What you will do:
Say whether each statement agrees with the text on note frequencies below. Answer yes or no and quote the exact words that decide it.
1. The book gives the frequency of middle C as 261.626 Hz.
2. The problem about the seventh and eighth harmonics took less time than the writer expected.
3. The number of cents in a half step depends on which two notes are measured.

Text provided:

○ ○ ○

The book gave away the real-time frequency of Middle-C at 261.626 Hz, but let’s pretend I didn’t read that and use the MIDI to Frequency conversion formula that Puckette provides, which is $f = 440 \cdot 2^{\frac{m-69}{12}}$, where $m$ is the MIDI number we want to convert, (which in this case, is 60). Filling in the variables, frequency is equal to

$f=440\cdot2^{\frac{60-69}{12}}\rightarrow f=440\cdot2^{\frac{-9}{12}}\rightarrow f=440\cdot0.595\rightarrow f=261.626\textup{Hz}$

Cool. So now that we’ve got the frequency of the note we need to convert this to the angular frequency of the note. A sinusoidal signal with an angular frequency of $\omega$ and sample rate of $R$ has a real-time frequency equivalent to:

$f=\frac{\omega R}{2\pi}\rightarrow 262.626\textup{Hz}=\frac{\omega \cdot 44100}{2\pi}$ $262.626 \cdot 2\pi = \frac{\omega \cdot 44100}{2\pi}\cdot 2\pi$ $1650.13 = 44100\cdot\omega$ $\frac{1650.13}{44100}=\omega$ $\omega = 0.037\textup{ radians per sample}$.

7. Two sinusoids play at middle C (MIDI 60) and the neighboring C sharp (MIDI 61). What is the difference, in Hertz, between their frequencies?

Let’s hit up that same equation I used in the last example to convert midi to frequency for both of these MIDI notes:

$f = 440 \cdot 2^{\frac{60-69}{12}} \rightarrow f = 261.626\textup{ Hz}$ $f = 440 \cdot 2^{\frac{61-69}{12}} \rightarrow f = 277.183\textup{ Hz}$

Then just subtract the two for the answer:

$277.183 - 261.626 = 15.557\textup{ Hz}$

It don’t get quicker than that!

8. How many cents is the interval between the seventh and the eighth harmonic of a periodic signal?

So, this took a lot more time than I thought it would. The problem that we’re faced here is that the original signal is of a completely arbitrary frequency. Surely, every signal with a different frequency will have different overtones at different frequencies…But if we look a bit closer to the question, Puckette is asking about cents. It always takes 100 hundred cents to create a half-step between any two notes. It doesn’t matter what two notes you’re measuring the interval between, a half step is always 100 cents, even if the frequencies are dozens of hertz apart, like at the top register of the piano or high-pitched piccolo flute. So how many cents are between the seventh and eighth harmonic? Let’s remember that the overtone series (the harmonic series) is represented by a series of extremely simple ratios: 2:1, 3:2, 4:3, 5:4, 6:5, 7:6, 8:7 (!), and so on.

○ ○ ○

Data below:
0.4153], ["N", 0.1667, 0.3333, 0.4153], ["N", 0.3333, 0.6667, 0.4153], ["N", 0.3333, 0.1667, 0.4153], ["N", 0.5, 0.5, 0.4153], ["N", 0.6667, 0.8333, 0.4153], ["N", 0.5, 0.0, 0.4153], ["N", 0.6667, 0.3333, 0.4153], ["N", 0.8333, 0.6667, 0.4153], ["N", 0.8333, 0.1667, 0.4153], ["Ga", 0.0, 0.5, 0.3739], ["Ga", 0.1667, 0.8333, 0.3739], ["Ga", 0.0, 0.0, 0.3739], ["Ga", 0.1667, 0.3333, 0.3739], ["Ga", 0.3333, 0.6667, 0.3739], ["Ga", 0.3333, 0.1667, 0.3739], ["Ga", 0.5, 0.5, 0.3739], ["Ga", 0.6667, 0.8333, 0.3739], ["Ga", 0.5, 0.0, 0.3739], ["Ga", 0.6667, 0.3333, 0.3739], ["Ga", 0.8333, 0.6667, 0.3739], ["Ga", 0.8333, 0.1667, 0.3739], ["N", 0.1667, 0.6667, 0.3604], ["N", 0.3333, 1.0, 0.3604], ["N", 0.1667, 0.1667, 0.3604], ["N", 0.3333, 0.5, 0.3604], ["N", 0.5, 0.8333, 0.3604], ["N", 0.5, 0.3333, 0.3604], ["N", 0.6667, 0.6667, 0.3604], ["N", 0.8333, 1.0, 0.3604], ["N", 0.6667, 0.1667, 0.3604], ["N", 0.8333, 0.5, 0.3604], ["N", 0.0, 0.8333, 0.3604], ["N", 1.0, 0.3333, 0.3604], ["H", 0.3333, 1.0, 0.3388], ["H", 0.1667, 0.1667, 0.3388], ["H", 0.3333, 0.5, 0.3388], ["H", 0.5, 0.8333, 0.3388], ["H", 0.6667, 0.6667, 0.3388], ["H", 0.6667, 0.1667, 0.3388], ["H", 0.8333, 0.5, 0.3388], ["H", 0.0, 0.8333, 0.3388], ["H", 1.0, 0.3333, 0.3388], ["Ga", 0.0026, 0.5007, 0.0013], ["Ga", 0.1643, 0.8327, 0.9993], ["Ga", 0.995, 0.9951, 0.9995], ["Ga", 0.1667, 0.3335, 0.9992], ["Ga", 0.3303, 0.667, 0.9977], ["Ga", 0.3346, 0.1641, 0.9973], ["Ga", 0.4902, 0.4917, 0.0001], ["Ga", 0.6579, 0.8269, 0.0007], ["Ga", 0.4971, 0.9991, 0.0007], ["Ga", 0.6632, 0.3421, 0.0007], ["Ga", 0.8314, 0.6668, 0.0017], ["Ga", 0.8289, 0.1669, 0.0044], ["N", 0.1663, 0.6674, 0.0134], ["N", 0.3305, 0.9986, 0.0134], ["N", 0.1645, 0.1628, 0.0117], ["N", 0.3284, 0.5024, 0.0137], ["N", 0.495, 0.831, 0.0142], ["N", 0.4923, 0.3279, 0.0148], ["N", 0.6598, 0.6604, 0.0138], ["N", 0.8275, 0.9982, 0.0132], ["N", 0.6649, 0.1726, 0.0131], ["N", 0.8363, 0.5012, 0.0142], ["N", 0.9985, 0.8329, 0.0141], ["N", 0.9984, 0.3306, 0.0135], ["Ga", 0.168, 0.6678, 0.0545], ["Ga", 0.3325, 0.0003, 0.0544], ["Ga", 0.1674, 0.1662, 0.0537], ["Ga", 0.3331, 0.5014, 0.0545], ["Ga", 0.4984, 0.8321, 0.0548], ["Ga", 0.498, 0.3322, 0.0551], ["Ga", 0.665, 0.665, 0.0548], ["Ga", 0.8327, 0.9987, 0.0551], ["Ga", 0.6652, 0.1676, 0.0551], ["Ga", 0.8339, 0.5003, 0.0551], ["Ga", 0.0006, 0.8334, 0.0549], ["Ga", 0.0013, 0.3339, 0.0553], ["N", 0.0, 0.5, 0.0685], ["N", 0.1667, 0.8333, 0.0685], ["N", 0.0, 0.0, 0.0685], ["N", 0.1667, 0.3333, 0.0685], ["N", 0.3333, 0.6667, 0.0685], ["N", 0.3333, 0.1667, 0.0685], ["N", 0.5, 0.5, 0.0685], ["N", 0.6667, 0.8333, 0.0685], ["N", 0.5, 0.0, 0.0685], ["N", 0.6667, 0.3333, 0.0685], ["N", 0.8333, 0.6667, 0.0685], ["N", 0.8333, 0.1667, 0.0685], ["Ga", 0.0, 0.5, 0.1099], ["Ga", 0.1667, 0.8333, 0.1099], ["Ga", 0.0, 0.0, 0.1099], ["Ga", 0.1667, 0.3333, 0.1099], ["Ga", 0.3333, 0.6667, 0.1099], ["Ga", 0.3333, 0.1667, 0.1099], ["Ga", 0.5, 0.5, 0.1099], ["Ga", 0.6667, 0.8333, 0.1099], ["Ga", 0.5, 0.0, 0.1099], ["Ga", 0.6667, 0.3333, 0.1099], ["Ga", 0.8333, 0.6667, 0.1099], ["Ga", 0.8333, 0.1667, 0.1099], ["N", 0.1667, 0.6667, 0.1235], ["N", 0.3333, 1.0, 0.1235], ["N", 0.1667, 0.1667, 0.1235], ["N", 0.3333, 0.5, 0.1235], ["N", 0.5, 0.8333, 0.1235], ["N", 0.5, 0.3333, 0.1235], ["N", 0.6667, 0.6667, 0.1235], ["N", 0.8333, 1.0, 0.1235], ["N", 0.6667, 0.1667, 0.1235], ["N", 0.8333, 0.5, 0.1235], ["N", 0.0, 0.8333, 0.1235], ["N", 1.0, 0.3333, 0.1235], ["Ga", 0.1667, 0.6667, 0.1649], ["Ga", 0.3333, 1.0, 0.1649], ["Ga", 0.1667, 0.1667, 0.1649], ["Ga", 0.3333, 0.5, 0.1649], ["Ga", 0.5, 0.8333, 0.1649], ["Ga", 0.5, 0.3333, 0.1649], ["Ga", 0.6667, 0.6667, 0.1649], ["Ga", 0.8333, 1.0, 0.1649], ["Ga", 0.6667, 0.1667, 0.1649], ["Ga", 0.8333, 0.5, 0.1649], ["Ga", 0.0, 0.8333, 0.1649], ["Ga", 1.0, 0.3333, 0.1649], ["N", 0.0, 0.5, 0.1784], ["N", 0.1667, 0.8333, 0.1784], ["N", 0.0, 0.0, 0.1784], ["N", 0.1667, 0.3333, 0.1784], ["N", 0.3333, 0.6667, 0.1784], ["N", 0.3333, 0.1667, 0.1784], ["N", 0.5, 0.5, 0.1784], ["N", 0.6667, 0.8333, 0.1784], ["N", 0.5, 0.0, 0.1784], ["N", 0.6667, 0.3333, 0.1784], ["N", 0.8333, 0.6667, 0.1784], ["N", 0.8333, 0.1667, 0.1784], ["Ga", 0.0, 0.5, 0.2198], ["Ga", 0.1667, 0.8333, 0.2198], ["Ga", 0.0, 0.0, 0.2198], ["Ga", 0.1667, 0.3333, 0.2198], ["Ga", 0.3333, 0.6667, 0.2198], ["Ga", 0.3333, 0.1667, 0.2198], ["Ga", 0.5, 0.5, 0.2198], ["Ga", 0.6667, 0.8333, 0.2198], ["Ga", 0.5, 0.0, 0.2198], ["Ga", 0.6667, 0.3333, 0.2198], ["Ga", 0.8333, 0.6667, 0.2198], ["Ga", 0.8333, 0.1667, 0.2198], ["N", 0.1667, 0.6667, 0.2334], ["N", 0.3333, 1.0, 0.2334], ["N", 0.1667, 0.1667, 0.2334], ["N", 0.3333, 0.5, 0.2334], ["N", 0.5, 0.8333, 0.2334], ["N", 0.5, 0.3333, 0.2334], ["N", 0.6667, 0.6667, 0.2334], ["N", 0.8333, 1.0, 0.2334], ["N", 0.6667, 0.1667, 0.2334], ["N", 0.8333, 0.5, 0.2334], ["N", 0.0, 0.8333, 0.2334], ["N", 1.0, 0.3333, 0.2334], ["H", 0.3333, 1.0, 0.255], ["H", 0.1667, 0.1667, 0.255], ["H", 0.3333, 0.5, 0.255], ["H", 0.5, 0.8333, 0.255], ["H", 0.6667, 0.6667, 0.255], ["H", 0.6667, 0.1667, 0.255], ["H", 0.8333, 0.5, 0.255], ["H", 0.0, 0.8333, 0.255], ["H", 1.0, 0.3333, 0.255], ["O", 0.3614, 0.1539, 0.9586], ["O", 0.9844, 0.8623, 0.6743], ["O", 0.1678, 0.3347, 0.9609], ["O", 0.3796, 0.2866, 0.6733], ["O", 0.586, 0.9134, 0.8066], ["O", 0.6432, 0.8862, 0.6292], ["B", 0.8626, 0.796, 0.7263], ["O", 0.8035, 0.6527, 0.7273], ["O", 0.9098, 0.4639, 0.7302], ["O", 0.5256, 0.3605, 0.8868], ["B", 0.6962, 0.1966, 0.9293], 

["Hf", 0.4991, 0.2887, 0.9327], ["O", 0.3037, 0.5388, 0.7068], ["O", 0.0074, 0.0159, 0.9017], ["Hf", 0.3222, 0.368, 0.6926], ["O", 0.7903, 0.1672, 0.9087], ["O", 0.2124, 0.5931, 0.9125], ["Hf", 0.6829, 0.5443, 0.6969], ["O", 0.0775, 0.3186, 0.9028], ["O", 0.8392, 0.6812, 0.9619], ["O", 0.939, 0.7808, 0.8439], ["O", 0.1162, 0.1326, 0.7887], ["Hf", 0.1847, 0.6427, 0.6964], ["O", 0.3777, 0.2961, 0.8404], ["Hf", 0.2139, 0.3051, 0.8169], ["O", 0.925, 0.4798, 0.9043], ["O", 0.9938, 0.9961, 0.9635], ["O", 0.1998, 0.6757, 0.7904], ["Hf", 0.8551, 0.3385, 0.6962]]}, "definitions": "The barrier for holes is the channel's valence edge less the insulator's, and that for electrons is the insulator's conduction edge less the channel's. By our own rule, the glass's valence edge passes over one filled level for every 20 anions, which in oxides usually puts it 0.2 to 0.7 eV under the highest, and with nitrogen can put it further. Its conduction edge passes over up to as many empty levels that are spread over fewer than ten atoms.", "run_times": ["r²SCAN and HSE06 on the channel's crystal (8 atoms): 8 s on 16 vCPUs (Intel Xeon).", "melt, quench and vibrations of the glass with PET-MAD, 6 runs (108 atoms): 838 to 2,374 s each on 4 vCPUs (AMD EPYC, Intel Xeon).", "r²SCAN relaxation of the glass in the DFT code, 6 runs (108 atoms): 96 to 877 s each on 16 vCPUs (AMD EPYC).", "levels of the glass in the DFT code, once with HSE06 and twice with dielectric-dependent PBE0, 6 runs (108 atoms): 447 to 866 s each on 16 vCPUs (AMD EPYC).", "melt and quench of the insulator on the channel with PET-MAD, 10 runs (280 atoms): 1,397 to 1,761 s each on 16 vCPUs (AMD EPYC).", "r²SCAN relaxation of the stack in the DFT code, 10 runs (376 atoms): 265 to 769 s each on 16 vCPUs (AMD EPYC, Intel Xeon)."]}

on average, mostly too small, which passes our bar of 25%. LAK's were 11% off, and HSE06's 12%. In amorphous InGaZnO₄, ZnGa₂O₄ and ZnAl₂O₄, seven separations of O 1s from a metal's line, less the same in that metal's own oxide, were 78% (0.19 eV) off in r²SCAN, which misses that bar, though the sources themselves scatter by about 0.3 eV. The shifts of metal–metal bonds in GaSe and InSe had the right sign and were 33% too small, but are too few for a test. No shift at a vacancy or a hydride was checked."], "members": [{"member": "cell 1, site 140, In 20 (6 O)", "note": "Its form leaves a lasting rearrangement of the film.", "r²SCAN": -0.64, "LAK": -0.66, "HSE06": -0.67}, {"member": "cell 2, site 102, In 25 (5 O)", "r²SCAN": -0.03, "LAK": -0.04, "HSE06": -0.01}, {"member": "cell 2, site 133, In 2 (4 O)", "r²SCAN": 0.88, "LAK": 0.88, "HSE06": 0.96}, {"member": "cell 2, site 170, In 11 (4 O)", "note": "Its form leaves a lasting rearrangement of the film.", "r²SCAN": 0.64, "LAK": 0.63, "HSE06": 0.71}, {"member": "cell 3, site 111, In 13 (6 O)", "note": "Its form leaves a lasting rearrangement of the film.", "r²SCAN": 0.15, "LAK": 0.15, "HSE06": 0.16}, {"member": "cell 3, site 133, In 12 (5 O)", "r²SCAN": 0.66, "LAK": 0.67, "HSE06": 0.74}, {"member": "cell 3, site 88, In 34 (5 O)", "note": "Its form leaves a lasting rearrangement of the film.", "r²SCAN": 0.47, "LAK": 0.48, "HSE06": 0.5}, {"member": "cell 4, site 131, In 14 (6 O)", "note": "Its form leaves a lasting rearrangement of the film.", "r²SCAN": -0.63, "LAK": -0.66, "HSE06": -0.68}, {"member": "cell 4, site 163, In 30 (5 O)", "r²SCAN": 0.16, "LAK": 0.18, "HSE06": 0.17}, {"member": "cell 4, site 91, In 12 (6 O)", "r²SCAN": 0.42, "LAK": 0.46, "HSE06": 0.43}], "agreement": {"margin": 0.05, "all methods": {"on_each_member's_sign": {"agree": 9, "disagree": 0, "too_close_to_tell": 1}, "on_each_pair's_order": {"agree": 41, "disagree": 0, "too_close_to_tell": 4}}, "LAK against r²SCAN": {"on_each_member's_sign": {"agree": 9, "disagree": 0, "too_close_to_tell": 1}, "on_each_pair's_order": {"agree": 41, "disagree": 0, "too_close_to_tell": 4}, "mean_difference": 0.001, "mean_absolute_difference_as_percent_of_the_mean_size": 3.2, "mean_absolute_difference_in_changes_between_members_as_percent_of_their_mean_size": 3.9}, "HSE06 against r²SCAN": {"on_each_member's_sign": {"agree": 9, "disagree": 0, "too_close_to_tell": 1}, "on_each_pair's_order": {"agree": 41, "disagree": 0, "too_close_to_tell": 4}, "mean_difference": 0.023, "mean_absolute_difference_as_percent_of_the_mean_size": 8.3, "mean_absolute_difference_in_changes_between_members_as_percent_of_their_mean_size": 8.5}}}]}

○ ○ ○

Answer to this problem:
1. Yes: "The book gave away the real-time frequency of Middle-C at 261.626 Hz".
2. No: "this took a lot more time than I thought it would".
3. No: "It doesn’t matter what two notes you’re measuring the interval between, a half step is always 100 cents".